On Friday, the Labor Department released its monthly report on the number of openings, hirings, and firings that employers posted in January. It’s a little different than the regular unemployment report that comes out at the beginning of the month. That one tells you how unemployment overall moved in the previous month. Whereas this one tells you how much hiring and how much firing added up to the overall unemployment figure.

The last few months of reports have been mostly the same. Firings have basically stopped. In fact, they’re at their lowest point since the government started tracking them in 2000. But hirings haven’t picked up at all, which leads to this worrisome conclusion (as stated by an analyst): “Generally speaking, all the data seem to suggest that if you already have a job, the labor market probably doesn’t seem so bad, but if you’re looking for a job, there’s been almost no job market improvement over the last few years.”

In other words, if you have a job, this economy doesn’t feel so frightening anymore. If you don’t, it’s still scary as hell.

When long-term unemployment becomes a fact of life

America’s traditionally been a country with rapid layoffs but rapid hiring. You’d be much more likely to lose your job at any given moment, relative to a country like France. But unlike the French, an unemployed American could get his job back quickly.

In fact, unemployment in countries like France, Greece, and Spain has been at 8% or so or higher for years. And at any given time, most of those people tend to have been out of work for more than six months.

Yet, you don’t get the sense of urgency in fixing the problem that you get here. At one point, unemployment stopped getting worse in those countries, and the governments and populace settled into complacency. Maybe 8% unemployment was as good as they could do.

We don’t yet know when and if the job-creation machine will revive in the U.S. But we’re already starting to see congressmen and some economists declare that the government can’t continue extending help to the long-term unemployed in the name of fiscal austerity.

It’s going to be much easier for them to focus on the debt if the average man on the street no longer fears that he’ll lose his job.

Unemployment is moving from “our” problem to “their” problem.

I have a job. And that BLS report I referenced tells me that job’s safer than it has been in 11 years. So now, unemployment isn’t so much an imminent threat that I want government to urgently address, but the problem of an ambiguous group of people who I only know through friends of friends or family.

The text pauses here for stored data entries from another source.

1. Ta9Zn2Pd25 (Immm), middle pair: r2SCAN+SOC (remark: doubtful: it includes the strain energy of another functional's geometry) pair binding energy (negative = bound) 0.053 eV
Simulation summary

Within AM05, AsNb$_2$P [Cm] is found to have a cell volume per atom of 16.4 Å3/atom.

Calculated properties

With DFT-PBE, we obtain for Al2In2ScN5 (space group C2/m) an a of 10.39 Å, a lattice parameter b of 3.155 Å, a c of 7.740 Å, a volumetric mass density of 6.024 g/cm³, an average nearest-neighbor distance of 2.129 Å and a lattice parameter β (conventional cell) of 119.9 degrees.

First-principles data

[PET-OMat, anharmonic (SCPH), static frequency at 300 K (on a structure that the potential relaxed and DFT didn't)] cubic thallium manganese fluoride (Tl2MnF6) (space group #216), temperature: 300: static frequency of the lowest Γ-point optical phonon at 300 K from SCPH with a machine-learned potential = 51 cm⁻¹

| formula | space group | system | functional | remark | result |
|---|---|---|---|---|---|
| Al₆Re | Cmcm | rhenium-on-aluminum antisite (ReAl), one of 8 equivalent ..m sites per conventional cell | DFT (r2SCAN) | - | Ω_rel (supercell size: 112 sites) -1.1 Å^3 |
| splitting of the Si–O linkage of SiF₃-OSi(NH₂)₃ (a molecular model of silicon oxynitride) by the OH⁻ anion in aqueous media | - | explicit solvation by 3 further H2O, 1 mol dm⁻³ etchant, by an associative mechanism | LC-ωPBE-D3(BJ)/SMD//B3LYP-D4 | this method missed its lab check; no saddle was found, so a constrained structure stands in for it | ΔG of TS1 for Si-O bond formation at 25 °C with respect to the separate reactants 44.4 kJ mol⁻¹ |
| one Xe atom on free-standing pristine hexagonal bilayer SiO2 | - | at the transition state for passing through | r2SCAN+rVV10 | - | absolute height relative to the sheet midplane 2.05 Å; Bader charge q on the Xe atom 0.05 e; shortest distance between the guest Xe and the O atoms of the sheet 2.83 Å; shortest distance between the guest Xe and the Si atoms of the sheet 3.13 Å; aperture widening (avg. in-plane shift of nearest atoms away from guest) 0.13 Å; maximal single-atom displacement in the host sheet 0.22 Å |
| alpha-quartz silicon(IV) oxide | - | fluorine replacing oxygen complexed with arsenic replacing silicon (FO–AsSi), charge -1, spin 1/2, about C1 symmetry, nucleus: O with 1 Si at 1.58 Å and 1 As at 2.04 Å, 2.04 Å from the atom with the most spin | PBEsol on HSE06 geometries | this charge is never the stable one | Fermi contact hyperfine coupling a_iso of ¹⁷O -29.2 MHz; ¹⁷O axial hyperfine parameter b with A∥ = a + 2b -10.8 MHz; N↑ − N↓ in the atom's Voronoi cell 0.075 electrons |
| NH₂/NH-terminated amorphous Si₃N₄ (4.3 NH₂/nm², 4.3 NH/nm²) | - | 1,3-diisopropylimidazol-2-ylidene adsorbed, cell footprint 2.33 nm² | transition-state theory on rev-vdW-DF2//r2SCAN+rVV10 | not checked against measurements; one patch of a glass that a learned potential made; the slab has a lower form | activation energy of non-dissociative desorption at 250 °C (Arrhenius) 0.92 eV; log10 of the molecular desorption rate constant in s⁻¹ at 150 °C 6.5; log10 of the molecular desorption rate constant in s⁻¹ at 250 °C 8.7; log10 of the molecular desorption rate constant in s⁻¹ at 350 °C 10.1; log10 of the molecular desorption rate constant in s⁻¹ at 450 °C 11.1 |
| Si₂N₂O in the amorphous state | - | reaction Si-O + HF → Si-F + H-O of one molecule with one Si-O bond, for one 1.63 Å Si–O bond selected for low transition-state energy, attacked Si coordinated by 3 O and 1 N, leaving O by 2 Si, Si–O–Si angle 120° | r2SCAN on r2SCAN+rVV10 geometries | the same calculation in r2SCAN+rVV10 missed its lab check on reaction energies; a learned potential made the glass; the attacked bond doesn't fully break | energy change on reaction, starting from the free gas and the gas-free glass (negative when favoured) -0.91 eV |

Pretty soon, simply telling people that the unemployment rate is 9% isn’t going to make people bat an eyelash, and I wouldn’t be surprised if some politicians or jobseeker services start taking a lesson from foreign NGOs.

Are you more heartbroken by the estimated 925 million people who lived in hunger in 2010, or by this?

I

It’s no accident that the narrator said the name “Michelle” six times. No accident either that once you start giving, you’ll get a picture of the child and updates on his or her progress.

Economist George Loewenstein and Deborah Small ran an experiment where they presented potential donors a letter that requested money for a house being built for a family by Habitat for Humanity. In one version of the letter, which described the families, they were told that the family “will be selected” for the home. In the other version, they were told that the family “has been selected” and was just waiting for the donation.

Donations to the home for the family that “has been selected” were significantly greater. The reason? The economists think that making the beneficiary concrete and identifiable was all it took to pump up the giving.

I hope it doesn’t reach the point that we need to run commercials with panicked jobseekers in order to keep them in the public consciousness. But as time goes on, let’s not forget that one in 10 of the people we pass on the street every day are probably out of work.